Having acknowledged the limitations, we nonetheless believe that the findings of our study have yielded valuable new insights into the contribution of debate-based pedagogy to the development of L2 argumentative essay writing, an elusive valuable educational objective that has long been pursued. Our results suggest that debate pedagogy – like in our previous study involving opinion tasks (El Majidi et al., 2020) – creates an effective environment that coherently embeds activities that stimulate and scaffold processes that lead to the use of complex, accurate, coherent, and persuasive L2 language. The debate environment socializes the learning experience, promotes language awareness, demands the use of well-crafted and well-formulated arguments, and triggers linguistic and rhetorical processing (e.g. exposing gaps in L2 and reasoning skills) that promotes L2 learning. All these benefit argumentative essay writing in many ways.
It is noteworthy that the obtained effects in this study resulted from participating in 10 debates. It follows that instructors need to plan debates on a regular basis to obtain similar effects. Implementing debates in class may place extra demands on the instructor, but they are worth the time and effort.
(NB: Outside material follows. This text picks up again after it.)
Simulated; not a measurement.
{"material": "amorphous Al₀.₉La₀.₁O₁.₅ on 4H-SiC", "family": "amorphous insulators on GaN and silicon carbide", "design": {"channel": "4H-SiC", "host": "Al", "guest": "La", "share": 0.1, "nitrogen": 0}, "what": "band alignment of amorphous Al₀.₉La₀.₁O₁.₅ on 4H-SiC(0001)", "method": "The line-up is the mean of 10 stacks in r²SCAN, and the insulator's edges are the median of 6 vibrating cells in dielectric-dependent PBE0. All were quenched with the learned potential PET-MAD. The channel's edges are HSE06's, with spin–orbit coupling. The code is our DFT code, but for the channel's lattice and spin–orbit shift and the permittivity, which are VASP's. The interfaces are abrupt, with no interlayer. A stack has a gap if r²SCAN gives it over 0.3 eV at its one k-point. The others are averaged in, and the barriers are unsound if they are the majority. The optical permittivity is from r²SCAN in VASP.", "check_against_measurements": {"summary": "Barriers for holes were compared with 18 photoemission values from three groups, mostly of simple oxides on GaN. A change of insulator within one group's values was 0.63 eV off, against 1.03 eV for predicting no change, but among the metal oxides alone it was hardly better than predicting no change. Barriers for electrons failed the same check (1.6 eV off, no better than no change), and oxynitrides, the interface's own dipole and the other properties are unchecked.", "properties": {"barrier for holes": {"bar": "missed, with an error in a change of 0.63 eV, where 0.5 was allowed and predicting no change gives 1.03", "least_change_taken_as_resolved": "0.65 eV"}}, "failed": {"barrier for electrons": "an error in a change of 1.63 eV, against a bar of 0.50 and 1.60 for predicting no change"}}, "known_limit": "Against 12 measured cases on GaN and SiC, ten of this method's conduction edges were within about 0.8 eV, as often high as low. MgO's was about 3 eV too low, and that of an oxide of Al and Ti 1.5 eV too high. So a change in the barrier for electrons between insulators was no better than predicting none.", "caveats": ["By our own rule, a cell is partly crystallised if its cations' strongest Bragg peak is over half a perfect crystal's. Glassy ones have 0.15 to 0.4 of it, and some lie between.", "The hybrid's gaps of these glasses can miss those of real films by about 2 eV either way. Silica's is 9.9 eV against a measured 8.9 (Afanas'ev and Stesmans, 2000), and MgO's barriers on GaN are 2.3 eV for holes and 0.1 for electrons, against a measured 1.2 and 2.8 (Supardan and colleagues, 2019)."], "against_photoemission": "This very pair wasn't compared. In the check's Al₂O₃ on 4H-SiC, the insulator's conduction edge over the channel's valence edge is 0.82 eV below one group's measured value, and the barrier for holes is 0.71 eV above one group's measured value. This design may miss by another amount.", "percent_of_stacks_with_a_gap": 100.0, "channel_gap_ev": 3.137, "values": {"electron_barrier_ev": 1.269, "hole_barrier_ev": 2.659, "insulator_gap_ev": 7.065}, "standard_errors_of_sampling": {"electron_barrier_ev": 0.132, "hole_barrier_ev": 0.143, "insulator_gap_ev": 0.061}, "partly_crystallised_but_counted_with_the_rest": {"stacks": "0 of 10", "cells_of_the_glass": "0 of 6"}, "definitions": "The barrier for holes is the channel's valence edge less the insulator's, and that for electrons is the insulator's conduction edge less the channel's. By our own rule, the glass's valence edge passes over one filled level for every 20 anions, which in oxides usually puts it 0.2 to 0.7 eV under the highest, and with nitrogen can put it further. Its conduction edge passes over up to as many empty levels that are spread over fewer than ten atoms.", "run_times": ["r²SCAN and HSE06 on the channel's crystal in our DFT code (8 atoms): 8 s on 16 vCPUs (Intel Xeon).", "melt, quench and vibrations of the glass with PET-MAD, 6 runs (120 atoms): 2,777 to 2,895 s each on 4 vCPUs (AMD EPYC).", "r²SCAN relaxation of the glass in our DFT code, 6 runs (120 atoms): 106 to 367 s each on 16 vCPUs (AMD EPYC, Intel Xeon).", "levels of the glass in our DFT code, once with HSE06 and twice with dielectric-dependent PBE0, 6 runs (120 atoms): 172 to 497 s each on 16 vCPUs (AMD EPYC, Intel Xeon).", "melt and quench of the insulator on the channel with PET-MAD, 10 runs (290 atoms): 788 to 1,749 s each on 16 vCPUs (AMD EPYC, Intel Xeon).", "r²SCAN relaxation of the stack in our DFT code, 10 runs (386 atoms): 160 to 285 s each on 16 vCPUs (AMD EPYC, Intel Xeon)."]}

The present findings have important implications for L2 argumentative essay writing pedagogy. We hope that they will lead to a reconceptualization of debate as a tool that mainly benefits oral and argumentation skills. As demonstrated in this study, the debate environment possesses many mechanisms and processes that stimulate the development of argumentative writing skills. We hope that the results of this study will encourage the introduction of debate into L2 language classrooms and equally provide impetus for investigating more pedagogical potential and affordances of debate pedagogy.